The Americans wouldn't come back across the Niagara River in force again; the fighting in the district had effectively come to an end. Brown could take pride in the fact that his troops had indeed fought well at Chippewa, Lundy's Lane, and Fort Erie. War Secretary Armstrong wrote him: "You have behaved nobly. You have rescued the military character of your country from the odium brought upon it by fools and rascals." Brown himself was particularly pleased with the conduct of the militiamen; nothing much could have been expected of them earlier, but now he praised them for having "behaved gallantly".

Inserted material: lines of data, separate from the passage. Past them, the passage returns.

{"formula": "FeCo2Nb2O8", "sg": "C2/c", "xc": "PBE+U", "formation energy per atom [eV atom⁻¹]": -2.29}
{"formula": "SiCO4", "sg": "Cc", "xc": "RPBE", "formation energy per atom [eV atom⁻¹]": -1.55}
{"formula": "Y4PSe3", "sg": "Pm-3m", "xc": "PET-MAD-S 1.6 (machine-learned potential)", "formation energy per atom [eV atom⁻¹]": -2.02}
{"formula": "HfNbAlC", "sg": "P3m1", "xc": "SevenNet-l3i5 (machine-learned potential)", "formation energy per atom [eV atom⁻¹]": -0.63}
{"formula": "Al2AsSb", "sg": "R3m", "xc": "DFT (PBE)", "formation energy per atom [eV atom⁻¹]": -0.29}
{"formula": "Sr2FeO2Br2", "sg": "I4/mmm", "xc": "PBE+D3(BJ)", "formation energy per atom [eV atom⁻¹]": -2.17}
{"formula": "PtNi2Fe3", "sg": "P3m1", "xc": "DFT (PBEsol)", "formation energy per atom [eV atom⁻¹]": -0.02}
{"formula": "Ti2WN3", "sg": "P-3m1", "xc": "DFT (r2SCAN)", "remark": "doubtful: it includes the strain energy of another functional's geometry", "formation energy per atom [eV atom⁻¹]": -1.29}
{"formula": "InAlN2", "sg": "Cm", "xc": "PET-OMat-S (machine-learned potential)", "formation energy per atom [eV atom⁻¹]": -0.65}
{"formula": "Pd2Ni5", "sg": "R-3m", "case": "spins ferromagnetic", "xc": "DFT (LDA)", "remark": "doubtful: it includes the strain energy of another functional's geometry", "formation energy per atom [eV atom⁻¹]": 0.10}
{"formula": "Ge4S5TeSe2", "sg": "Cm", "xc": "DFT (PBEsol)", "formation energy per atom [eV atom⁻¹]": -0.19}
{"formula": "LiPd2Sb", "sg": "Fm-3m", "xc": "DFT (PBEsol)", "formation energy per atom [eV atom⁻¹]": -0.61}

Brown had to privately agree that the British were right, that the fighting had accomplished nothing tangible for the United States, saying "the general execution of the plan of campaign has been disgraceful." Brown saw the disgrace as starting with Madison and working its way down. The glory that the Americans won on the battlefield had been obtained by all but wrecking the little army that Brown and his officers had so painfully built up, leaving nothing in condition for greater efforts any time soon. Given the near bankruptcy of the government, there was no prospect of rebuilding the force -- even maintaining it as it was seemed problematic. The one saving grace of the blood expended by the Americans on the battlefield was that it helped convince the British that further fighting with the Americans was likely to be expensive. There was no prospect of the Americans winning the war; but they might be able to save the peace.